Having witnessed environmental change through both his academic and photographic studies, Franklin is philosophical about the relationship between man and the land, accepting that it is a double-edged sword; and it’s reductive to discuss it purely in terms of “humans being a blot on the landscape wherever they appear.”
“Many rivers and drainage basins are cleaner now than at any time in the past one hundred and fifty years. Forests are regenerating, notably in Scotland and Poland. Cities are considerably cleaner,” he wrote in the foreword to Footprint: Our Landscape in Flux (2008).
"I’m interested in the whole nature-society phenomenon; the way in which we anthropomorphize aspects of the landscape and see ourselves reflected in it or as shadows across it"
- Stuart Franklin
A poetic take on the classic trope
The age-old idea of nature photography capturing the intersection between man and the land, and often employed as a lobbying tool, has been around almost as long as the practice of photography itself; the work of mid-19th century photographer William Henry Jackson was instrumental in convincing US Congress to create the Yellowstone National Park; and as global warming and pollution issues entered political consciousness, photographers have tapped their trade to report on the way the earth has been damaged by humans. Magnum nominee Michael Christopher Brown recently visited the Marshall Islands to photograph the geographical and human impact of rising sea levels, for example.
Stuart Franklin’s study of the relationship between man and nature is more introspective, exploring something of man’s psyche. Through his work, Franklin draws out the parallels between the way mankind sees the land and how it sees itself, projecting his personal theories on this through his visual meditations on nature. The loaded title of his photo essay Narcissus makes this link explicit. “I’m interested in the whole nature-society phenomenon; the way in which we anthropomorphize aspects of the landscape and see ourselves reflected in it or as shadows across it,” he says.
Of Forests and Flux
The “notion of environmental impact” inspired Franklin’s book Footprint: Our Landscape in Flux, in which he explores glacial retreat in Austria, Pittsburg and Norway. “I looked at how lives and cities were changing because of hotter summers with outdoor pools, riversides turning into swimming pools, like in Berlin, for example.” His work is almost scientific in his observational distance, looking at the ebbs and flows of environmental development and change without politicizing, interested in not just how climate change is impacting on the landscape but how man is adapting to its altering terrain.
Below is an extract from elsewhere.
of its atoms is named, though another may be more stable. That test can rest on a trace of adatoms, whose chemical potential is numerically unsure by 0.3 eV or more, and which may be far too few for that solid to grow. All four functionals put every checked deposition from a halide, a carbonyl or RuO4 too far uphill, by about half of its enthalpy's mean size, so a lack of growth, or etching, may be false even where they agree.", "doubt": "The precursor's carbon has no sink in the model's main runs, so any that stays shuts the face, and limits the growth by assumption. A lack of deposition by the precursor alone, or a window's upper end, is therefore no sign that it's stable. In the other limit, if its carbon can also become graphite with no barrier, which may be too easy, the precursor alone first goes on depositing at 375 °C in rev-vdW-DF2. Only bare C atoms and chains become graphite, so any other fragments can jam the face, and delay that by over 100 K. At 150 °C in rev-vdW-DF2; 175 to 200 °C in r²SCAN+rVV10 the cycles don't settle, but swing, and their mean is given. Such swings need the model's uniform layer, and may not be real.", "rev-vdW-DF2": {"outcomes": {"50 to 100 °C": "no growth of Rh", "125 to 200 °C": "no growth of Rh, with solid C favoured", "225 to 275 °C": "self-limited growth, with solid C favoured", "300 to 650 °C": "self-limited growth"}, "°C": [100, 150, 200, 250, 300, 350, 400], "Rh in a cycle": [0, 0.016, 0.097, 0.66, 1.3, 1.4, 1.3], "Rh from the precursor alone, with no sink for its carbon": [0, 0, 0, 0, 0, 0, 0], "Rh from the precursor alone, if its residues can form solids, and its carbon graphite, with no barrier": [0, 0, 0, 0, 0, 0, 1.6], "still_changing_in_the_last_cycle": "125 °C", "where_the_layer_swings_from_cycle_to_cycle_so_that_the_last_ones'_mean_is_given": "150 to 175 °C", "C left in broken ligands by its first dose": [8.2, 8.2, 9.5, 17, 18, 18, 17], "at_200_°C_where_the_cycles_give_no_growth": {"left_on_each_nm2": {"I*": 5.6, "CCHCHC*": 4.0, "C*": 0.17, "CCHCHCHC*": 0.1}, "most_limiting_step": "CHCHC* → CHC* + CH*, in the dose and purge of H2. Its barrier on the bare face is 1.14 eV. Made ten times faster both ways, it raises the growth a few cycles later from 0.097 to 0.17, the most of 31 tried that pile up no residue. Over the last 20 of 200 more cycles the mean growth is 0.16 with that haste, and 0.097 without."}}, "r²SCAN+rVV10": {"outcomes": {"50 °C": "no growth of Rh, with solid RhI3 favoured", "75 to 175 °C": "no growth of Rh", "200 to 650 °C": "self-limited growth"}, "°C": [100, 150, 200, 250, 300, 350, 400], "Rh in a cycle": [0, 0.0082, 0.15, 1.3, 1.4, 1.4, 1.4], "Rh from the precursor alone, with no sink for its carbon": [0, 0, 0, 0, 0, 0, 0], "Rh from the precursor alone, if its residues can form solids, and its carbon graphite, with no barrier": [0, 0, 0, 0, 0, 0, 1.4], "still_changing_in_the_last_cycle": "150 °C", "where_the_layer_swings_from_cycle_to_cycle_so_that_the_last_ones'_mean_is_given": "175 to 200 °C", "C left in broken ligands by its first dose": [8.3, 8.7, 9.9, 18, 18, 18, 18], "at_175_°C_where_the_cycles_give_no_growth": {"left_on_each_nm2": {"I*": 6.9, "CCHCHC*": 3.3, "CHCHC*": 0.61, "CCHCHCHCCHCHC*": 0.3}}}, "optB88-vdW": {"outcomes": {"50 °C": "no growth of Rh, with solid RhI3 favoured", "75 to 100 °C": "no growth of Rh", "125 to 200 °C": "no growth of Rh, with solid C favoured", "225 to 300 °C": "self-limited growth, with solid C favoured", "325 to 650 °C": "self-limited growth"}, "°C": [100, 150, 200, 250, 300, 350, 400], "Rh in a cycle": [0, 0, 0.14, 0.79, 1.3, 1.4, 1.4], "Rh from the precursor alone, with no sink for its carbon": [0, 0, 0.022, 0, 0, 0, 0], "Rh from the precursor alone, if its residues can form solids, and its carbon graphite, with no barrier": [0, 0, 0.022, 0, 0, 0, 1.4], "still_changing_in_the_last_cycle": "125 to 150 °C", "C left in broken ligands by its first dose": [8.4, 8.5, 9.1, 17, 18, 18, 18], "at_200_°C_where_the_cycles_give_no_growth": {"left_on_each_nm2": {"I*": 6.3, "CCHCHC*": 3.3, "CCHCHCHC*": 0.53, "C*": 0.096}, "most_limiting_step": "CHCHCHC* → CHCHC* + CH*, in the dose and purge of H2. Its barrier on the bare face is 0.94 eV. Made ten times faster both ways, it raises the growth a few cycles later from 0.14 to 0.24, the most of 29 tried that pile up no residue. Over the last 20 of 200 more cycles the mean growth is 0.24 with that haste, and 0.14 without."}}, "RPBE": {"outcomes": {"50 to 650 °C": "no growth of Rh"}, "°C": [100, 150, 200, 250, 300, 350, 400], "Rh in a cycle": [0, 0, 0, 0, 0, 0, 0], "Rh from the precursor alone, with no sink for its carbon": [0, 0, 0, 0, 0, 0, 0], "Rh from the precursor alone, if its residues can form solids, and its carbon graphite, with no barrier": [0, 0, 0, 0, 0, 0, 0], "C left in broken ligands by its first dose": [0, 0, 0, 0, 0, 0, 0], "at_400_°C_where_the_cycles_give_no_growth": {"left_on_each_nm2": {"I*": 1.8}, "most_limiting_step": "Rh(cod)(Cp)* → Rh(cyclo[CCHCHCHCH])(cod)* + H*, in the dose and purge of Rh(cod)Cp. Its barrier on the bare face is 0.65 eV. Made ten times faster both ways, it raises the growth a few cycles later from 5.2e-06 to 5.2e-05, the most of 35 tried that pile up no residue. Over the last 20 of 200 more cycles the mean growth is 5.5e-05 with that haste, and 5.2e-06 without."}}, "rev-vdW-DF2, if every adsorbate crowds every other": {"50 to 175 °C": "no growth of Rh", "200 to 300 °C": "no growth of Rh, with solid C favoured", "325 °C": "self-limited growth, with solid C favoured", "350 to 650 °C": "self-limited growth"}, "rev-vdW-DF2, if a metal atom can join or leave the film with one halogen, as at a kink": {"50 to 100 °C": "no growth of Rh", "125 to 200 °C": "no growth of Rh, with solid C favoured", "225 to 275 °C": "self-limited growth, with solid C favoured", "300 to 650 °C": "self-limited growth"}}, "one_simulated_cycle": {"about": "Cycle 3 of rev-vdW-DF2's simulation at 350 °C, on each nm². Only the largest amounts are given.", "doses": [{"dose": "Rh(cod)Cp", "gases_given_off_less_taken_up": {"H2(g)": 6.7, "Rh(cod)Cp(g)": -1.4}, "left_after_its_purge": {"I*": 4.3, "CCHCHC*": 2.8, "CCHCHCHC*": 1.3}}, {"dose": "HI", "gases_given_off_less_taken_up": {"HI(g)": -41000, "H2(g)": 21000, "I2(g)": 21000, "I(g)": 3.1, "C2H2(g)": 0.015}, "left_after_its_purge": {"I*": 6.6, "CCHCHC*": 4.1, "CCHCHCHC*": 0.23}}, {"dose": "H2", "gases_given_off_less_taken_up": {"H2(g)": -31, "CH4(g)": 17, "HI(g)": 2.4, "C2H4(g)": 0.39}, "left_after_its_purge": {"I*": 4.3, "C*": 0.073}}]}, "simulated_window_up_to_400_°C": {"rev-vdW-DF2": "300 to 400 °C", "r²SCAN+rVV10": "200 to 400 °C", "optB88-vdW": "325 to 400 °C", "RPBE": "none", "agreement": "The functionals disagree on whether there is one.", "rev-vdW-DF2, if every adsorbate crowds every other": "350 to 400 °C", "rev-vdW-DF2, if a metal atom can join or leave the film with one halogen, as at a kink": "300 to 400 °C", "what the precursor's own deposition leaves of each window if its carbon can also become graphite with no barrier": {"rev-vdW-DF2": "300 to 350 °C", "r²SCAN+rVV10": "200 to 375 °C", "optB88-vdW": "325 to 375 °C"}, "caveat": "Within rev-vdW-DF2's window, a long dose of the precursor by itself favours solid C. It might go on decomposing on that solid, which the model can't show, so a real window may end far lower.", "solids_within_a_cycle": "At 350 °C rev-vdW-DF2 favours solid C after Rh(cod)Cp, by 1.00 eV an atom; and C after HI, by 0.75 eV an atom. The model keeps such atoms on top, for another dose to remove, so a real film may be less pure, or that solid.", "self-limited growth, without the window's other conditions": {"rev-vdW-DF2": "225 to 400 °C", "r²SCAN+rVV10": "200 to 400 °C", "optB88-vdW": "225 to 400 °C", "RPBE": "none"}}}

Franklin delves into the idea that even national parks – areas of great natural beauty – exist in an artificially protected way, ring-fenced from the march of industrialization and cultivation. In his book The Time of Trees (published 1999) groups of wanderers are pictured walking through serene forests; New York’s concrete towers prod the skyline poking out from behind the leaves of the inner-city oasis of Central Park; and American soldiers sifting through rubble, including a charred tree, in the aftermath of a devastating truck bomb in Beirut – capturing not only man’s impact on the land but the ways in which mankind sees itself in a grand hierarchy of nature, powerfully cultivating his environment, but also somewhat awestruck by it.